THE YEAR OF DISCIPLESHIP PART 4: WELCOMING THOSE WHO ARE DIFFERENT “When Jesus was born in Bethlehem of Judea, in the days of King Herod, behold, magi from the east arrived in Jerusalem, saying, ‘Where is the newborn king of the Jews? We saw his star at its rising and have come to do him homage’ … After their audience with the king they set out. And behold, the star that they had seen at its rising preceded them, until it came and stopped over the place where the child was. They were overjoyed at seeing the star, and on entering the house they saw the child with Mary his mother. They prostrated themselves and did him homage. Then they opened their treasures and offered him gifts of gold, frankincense, and myrrh” (Matthew 2:12, 911).

During the Advent season we prepare in a special way to welcome Christ, both in celebration of his coming 2000 years ago and in preparation for his coming at the end of time. As part of that preparation, we continue our reflection on the call as Christ’s disciples to welcome others. This week we reflect on the call to welcome those who are different from us, exemplified within the Christmas story by the magi.
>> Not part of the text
-0.1267]], "total_site_moment_bohr_magnetons": 0.0, "start_made_by": "relaxation in the learned potential PET-OMat", "start_angstrom": {"symbols": ["W", "W", "W", "Mo", "W", "W", "W", "W", "W", "W", "W", "W", "W", "W", "W", "W", "W", "W", "W", "W", "W", "W", "W", "W", "W", "W", "W", "W", "W", "W", "W", "W", "W", "W", "W", "W", "W", "W", "W", "W", "W", "W", "W", "W", "W", "W", "W", "W", "W", "W", "W", "W", "W", "W", "W", "W", "W", "W", "W", "W", "W", "W", "W", "W", "W", "W", "W", "W", "W", "W", "W", "W", "W", "W", "W", "W", "W", "W", "W", "W", "W", "W", "W", "W"], "cell": [[9.5064, 0.0, 0.0], [0.0, 7.085652, 0.0], [0.0, 3.306638, 20.520443]], "positions": [[4.010358, 3.589491, 15.5471], [0.777722, 8.150751, 16.820868], [2.350807, 5.817843, 17.114473], [0.732541, 3.700171, 18.061719], [2.339056, 8.619369, 18.888987], [0.755696, 6.484406, 19.42389], [2.330342, 4.382113, 20.121936], [0.748975, 6.002264, 0.427705], [2.340314, 3.900138, 1.129009], [0.755205, 1.768597, 1.665974], [2.317463, 6.689433, 2.488242], [0.762538, 4.580803, 3.430042], [2.359437, 2.221122, 3.736861], [8.755766, 6.803881, 5.015742], [2.384798, 8.387573, 14.769407], [0.799964, 6.223956, 14.269942], [2.392534, 4.15021, 13.460534], [0.80483, 9.104641, 12.722046], [2.386594, 6.954657, 12.064186], [0.802533, 4.845395, 11.353396], [2.387785, 2.726824, 10.613068], [0.803197, 7.671763, 9.955508], [2.386461, 5.551459, 9.216942], [0.801842, 3.443336, 8.502427], [2.38822, 1.294542, 7.845876], [0.809196, 6.25055, 7.117839], [2.382346, 4.174844, 6.294967], [0.798583, 2.010892, 5.794188], [7.172722, 3.589478, 15.546989], [3.944522, 8.173429, 16.823632], [5.516624, 5.810718, 17.125369], [3.903258, 3.701772, 18.068499], [5.509227, 8.617587, 18.8915], [3.922824, 6.484594, 19.424441], [5.502017, 4.383422, 20.130935], [3.916754, 6.002959, 0.4281], [5.509463, 3.900867, 1.130285], [3.922992, 1.769057, 1.667365], [5.485977, 6.689444, 2.488775], [3.931403, 4.580823, 3.430885], [5.52881, 2.220712, 3.737046], [2.417276, 6.804151, 5.015731], [5.553978, 8.385827, 14.768748], [3.968623, 6.226982, 14.269811], [5.564243, 4.150846, 13.451329], [3.973083, 9.104839, 12.720442], [5.555506, 6.955274, 12.063344], [3.9703, 4.845772, 11.352549], [5.556806, 2.726591, 10.611977], [3.972016, 7.671646, 9.954839], [5.55553, 5.551488, 9.21675], [3.970584, 3.443256, 8.502373], [5.55704, 1.294437, 7.845581], [3.977915, 6.250517, 7.117475], [5.550987, 4.174795, 6.294914], [3.967376, 2.010741, 5.794243], [0.839019, 3.589417, 15.570724], [7.117268, 8.17313, 16.823652], [8.683039, 5.816808, 17.114852], [7.068935, 3.701606, 18.068869], [8.679429, 8.619285, 18.88934], [7.094999, 6.484575, 19.424442], [8.673794, 4.382127, 20.122329], [7.087441, 6.002904, 0.428342], [8.678551, 3.900219, 1.129166], [7.093857, 1.768891, 1.66723], [8.655283, 6.689385, 2.488495], [7.100087, 4.581015, 3.430393], [8.69812, 2.220927, 3.736851], [5.587707, 6.804171, 5.015975], [8.723169, 8.387912, 14.769724], [7.137557, 6.226909, 14.269867], [8.735977, 4.150239, 13.460215], [7.142995, 9.104727, 12.720502], [8.724335, 6.954634, 12.06424], [7.141079, 4.845857, 11.352533], [8.72583, 2.726805, 10.613159], [7.140825, 7.671537, 9.954797], [8.724537, 5.551406, 9.217136], [7.139594, 3.443351, 8.502382], [8.72586, 1.294468, 7.845871], [7.146948, 6.250411, 7.117583], [8.719988, 4.174813, 6.295051], [7.136313, 2.010897, 5.794198]]}, "relaxed_by_dft_angstrom": {"symbols": ["W", "W", "W", "Mo", "W", "W", "W", "W", "W", "W", "W", "W", "W", "W", "W", "W", "W", "W", "W", "W", "W", "W", "W", "W", "W", "W", "W", "W", "W", "W", "W", "W", "W", "W", "W", "W", "W", "W", "W", "W", "W", "W", "W", "W", "W", "W", "W", "W", "W", "W", "W", "W", "W", "W", "W", "W", "W", "W", "W", "W", "W", "W", "W", "W", "W", "W", "W", "W", "W", "W", "W", "W", "W", "W", "W", "W", "W", "W", "W", "W", "W", "W", "W", "W"], "cell": [[9.5064, 0.0, 0.0], [0.0, 7.085652, 0.0], [0.0, 3.306638, 20.520443]], "positions": [[4.161829, 3.596469, 15.571208], [0.743633, 8.140842, 16.819458], [2.286731, 5.834801, 17.107291], [0.557002, 3.69853, 18.060921], [2.234344, 8.626842, 18.883316], [0.650936, 6.488387, 19.431324], [2.206181, 4.388138, 20.12001], [0.624144, 6.003456, 0.430442], [2.234743, 3.903246, 1.124388], [0.650595, 1.766965, 1.672462], [2.150376, 6.69367, 2.489948], [0.69764, 4.564843, 3.436104], [2.326905, 2.233496, 3.738725], [8.917037, 6.795518, 4.990784], [2.430839, 8.389444, 14.763611], [0.845835, 6.21178, 14.27301], [2.476285, 4.143492, 13.454203], [0.872564, 9.101349, 12.720966], [2.449462, 6.949948, 12.064403], [0.866422, 4.843608, 11.35079], [2.456183, 2.72463, 10.611267], [0.871546, 7.670185, 9.955008], [2.450583, 5.550218, 9.215876], [0.865038, 3.443773, 8.500753], [2.457221, 1.293124, 7.844462], [0.894374, 6.254037, 7.11942], [2.4279, 4.181853, 6.291214], [0.845456, 2.004238, 5.798185], [7.340131, 3.602291, 15.57119], [3.910188, 8.163242, 16.82332], [5.450325, 5.828333, 17.127531], [3.742909, 3.702695, 18.068765], [5.404217, 8.625365, 18.886988], [3.817985, 6.489476, 19.431829], [5.376817, 4.38924, 20.131409], [3.791745, 6.004012, 0.430131], [5.404007, 3.90446, 1.126749], [3.817414, 1.767649, 1.673284], [5.318706, 6.693882, 2.49256], [3.865685, 4.570078, 3.439332], [5.495789, 2.233982, 3.738867], [2.582672, 6.795171, 4.990058], [5.600004, 8.392864, 14.764423], [4.014575, 6.215422, 14.27365], [5.647345, 4.143289, 13.447719], [4.041582, 9.102354, 12.720782], [5.618094, 6.950514, 12.063669], [4.034996, 4.844079, 11.351284], [5.624959, 2.724433, 10.610359], [4.040402, 7.670194, 9.954452], [5.619331, 5.550042, 9.215097], [4.033424, 3.444399, 8.500912], [5.626138, 1.292685, 7.844148], [4.063254, 6.251734, 7.116325], [5.597194, 4.180808, 6.292123], [4.014547, 2.003616, 5.798992], [0.997812, 3.589415, 15.589367], [7.085726, 8.161529, 16.822981], [8.619096, 5.829863, 17.117988], [6.897244, 3.700873, 18.07079], [8.574053, 8.626821, 18.885714], [6.990815, 6.488667, 19.431999], [8.548298, 4.388064, 20.123377], [6.962623, 6.003877, 0.431597], [8.573381, 3.903731, 1.125597], [6.989295, 1.767023, 1.673037], [8.490536, 6.69405, 2.490631], [7.0344, 4.570888, 3.438951], [8.664549, 2.234395, 3.738638], [5.748809, 6.795405, 4.99139], [8.768666, 8.392131, 14.764561], [7.181701, 6.21484, 14.273052], [8.819277, 4.142919, 13.452203], [7.210706, 9.102385, 12.720506], [8.786985, 6.949949, 12.064676], [7.20449, 4.844021, 11.351151], [8.793864, 2.724464, 10.611004], [7.209309, 7.669878, 9.954167], [8.788547, 5.550032, 9.215376], [7.202801, 3.444476, 8.500885], [8.794818, 1.292835, 7.844119], [7.231806, 6.250887, 7.114871], [8.766907, 4.181573, 6.291528], [7.182745, 2.003289, 5.799065]]}}], "run_times": ["r²SCAN equation of state in the DFT code (1 atoms): 12 s on 16 vCPUs (Intel Xeon).", "vibrations with the learned potential PET-OMat (128 atoms): 84 s on 16 vCPUs (AMD EPYC).", "search for sites, and vibrations, with the learned potential PET-OMat, 4 runs (84 to 128 atoms): 138 to 229 s each on 16 vCPUs (AMD EPYC).", "r²SCAN relaxation, 10 runs (84 to 128 atoms): 60 to 1,807 s each on 16 vCPUs (AMD EPYC, Intel Xeon).", "search for the boundary's structure with the learned potential PET-OMat, 3 runs (84 to 108 atoms): 39 to 58 s each on 16 vCPUs (AMD EPYC, Intel Xeon).", "r²SCAN relaxation, 4 runs (96 atoms): 114 to 299 s each on 60 vCPUs (AMD EPYC)."]}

"normal_intensity_km_per_mol": {"r²SCAN+rVV10": 44, "rev-vdW-DF2": 32, "PBEsol": 27}, "in_plane_intensity_km_per_mol": {"PBEsol": 46}}, {"assignment": "Si–O stretch of O on Hf and Si", "at": "O98", "share_percent": 49, "mixed_with": "Hf–O stretch of O on Hf and Si (17%)", "modes": 1, "harmonic_per_cm": {"r²SCAN+rVV10": 1052, "rev-vdW-DF2": 1021, "PBEsol": 1037}, "harmonic_with_D_per_cm": 1046, "normal_intensity_km_per_mol": {"r²SCAN+rVV10": 440, "rev-vdW-DF2": 420, "PBEsol": 220}, "in_plane_intensity_km_per_mol": {"PBEsol": 32}, "bond_Å": {"r²SCAN+rVV10": 1.608, "rev-vdW-DF2": 1.621, "PBEsol": 1.619}, "force_constant_eV_per_Å2": 26.6}, {"assignment": "bend of OH on Hf and Si", "at": "O104", "share_percent": 40, "mixed_with": "bend of OH on Si (20%); motion of the slab's own bonds (15%)", "modes": 2, "harmonic_per_cm": {"r²SCAN+rVV10": 1005, "rev-vdW-DF2": 981, "PBEsol": 974}, "range_per_cm": [996, 1015], "by_field_per_cm": {"normal": 996, "in_plane": 1005}, "normal_intensity_km_per_mol": {"r²SCAN+rVV10": 16, "rev-vdW-DF2": 18, "PBEsol": 270}, "in_plane_intensity_km_per_mol": {"PBEsol": 440}}, {"assignment": "bend of OH on Si", "at": "O100", "share_percent": 73, "mixed_with": "motion of the slab's own bonds (16%)", "modes": 1, "harmonic_per_cm": {"r²SCAN+rVV10": 986, "rev-vdW-DF2": 977, "PBEsol": 991}, "normal_intensity_km_per_mol": {"r²SCAN+rVV10": 5.6, "rev-vdW-DF2": 3.4, "PBEsol": 5.0}, "in_plane_intensity_km_per_mol": {"PBEsol": 76}}, {"assignment": "Si–O stretch of OH on Si", "at": "O97 O100 O105", "share_percent": 59, "mixed_with": "bend of OH on Si (18%); motion of the slab's own bonds (18%)", "modes": 3, "harmonic_per_cm": {"r²SCAN+rVV10": 936, "rev-vdW-DF2": 911, "PBEsol": 930}, "range_per_cm": [911, 962], "harmonic_with_D_per_cm": 945, "normal_intensity_km_per_mol": {"r²SCAN+rVV10": 310, "rev-vdW-DF2": 220, "PBEsol": 140}, "in_plane_intensity_km_per_mol": {"PBEsol": 310}, "bond_Å": {"r²SCAN+rVV10": 1.619, "rev-vdW-DF2": 1.633, "PBEsol": 1.628}, "force_constant_eV_per_Å2": 27.6}, {"assignment": "bend of OH on Si", "at": "O99 O106 O107", "coupling_percent": 4, "modes": 3, "harmonic_per_cm": {"r²SCAN+rVV10": 894, "rev-vdW-DF2": 887, "PBEsol": 892}, "range_per_cm": [880, 903], "by_field_per_cm": {"normal": 898, "in_plane": 892}, "harmonic_with_D_per_cm": 649, "normal_intensity_km_per_mol": {"r²SCAN+rVV10": 45, "rev-vdW-DF2": 77, "PBEsol": 110}, "in_plane_intensity_km_per_mol": {"PBEsol": 91}}, {"assignment": "Si–O stretch of OH on Hf and Si", "at": "O104", "share_percent": 41, "mixed_with": "motion of the slab's own bonds (21%)", "modes": 1, "harmonic_per_cm": {"r²SCAN+rVV10": 857, "rev-vdW-DF2": 835}, "normal_intensity_km_per_mol": {"r²SCAN+rVV10": 24, "rev-vdW-DF2": 15}, "bond_Å": {"r²SCAN+rVV10": 1.668, "rev-vdW-DF2": 1.682, "PBEsol": 1.679}, "force_constant_eV_per_Å2": 19.9}, {"assignment": "torsion of OH on Si", "at": "O97 O105", "share_percent": 53, "modes": 2, "harmonic_per_cm": {"r²SCAN+rVV10": 828, "rev-vdW-DF2": 807,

Jewish society in ancient Palestine was very much a closed society, with strict social norms about how, when, and if law-abiding Jews could interact with non-Jews, or gentiles. Being faithful Jews, Mary and Joseph would have been wary of welcoming any gentiles into their home, much less these exotic strangers from a distant land. We do not know much about the magi, other than that they were “from the east” and that they studied the stars, and Joseph and Mary knew even less. Yet, welcome them they did. By God’s grace, perhaps discerning his mysterious plan, the Holy Family opened their door to the magi, and the magi responded to this welcome by doing the newborn Christ homage, offering him their unique gifts.

Within any parish, there is always a temptation to close ourselves off from others outside the parish. We develop our own parish culture and community, where everyone knows everyone else and everyone has the same set of expectations about liturgy, ministries, and parish activities. Over time this culture can become rigid, like a wall blocking others, especially those who are different, out. While this is rarely intentional, it can turn people seeking Christ away nonetheless.

Advent provides a good opportunity for us to examine our attitudes, as individuals and as a parish, and to ask ourselves how welcoming we are to those who are different. How welcoming are we to other parishes? How welcoming are we to strangers whom we do not know? How welcoming are we to those of different races, ethnicities, or social groups? How welcoming are we to those who are younger or older than ourselves with their own cultural differences? How welcoming are we to those with disabilities?

These are just some of the questions we need to ask ourselves this Advent as we strive to be more welcoming people and a more welcoming parish. Each of these groups and others, like the magi, bring special gifts to offer Christ in and through our parish, and only by welcoming them can those gifts serve the purposes for which God gave them. May we open ourselves to welcome all people here at St. Boniface and to share our unique gifts together in the service of Christ.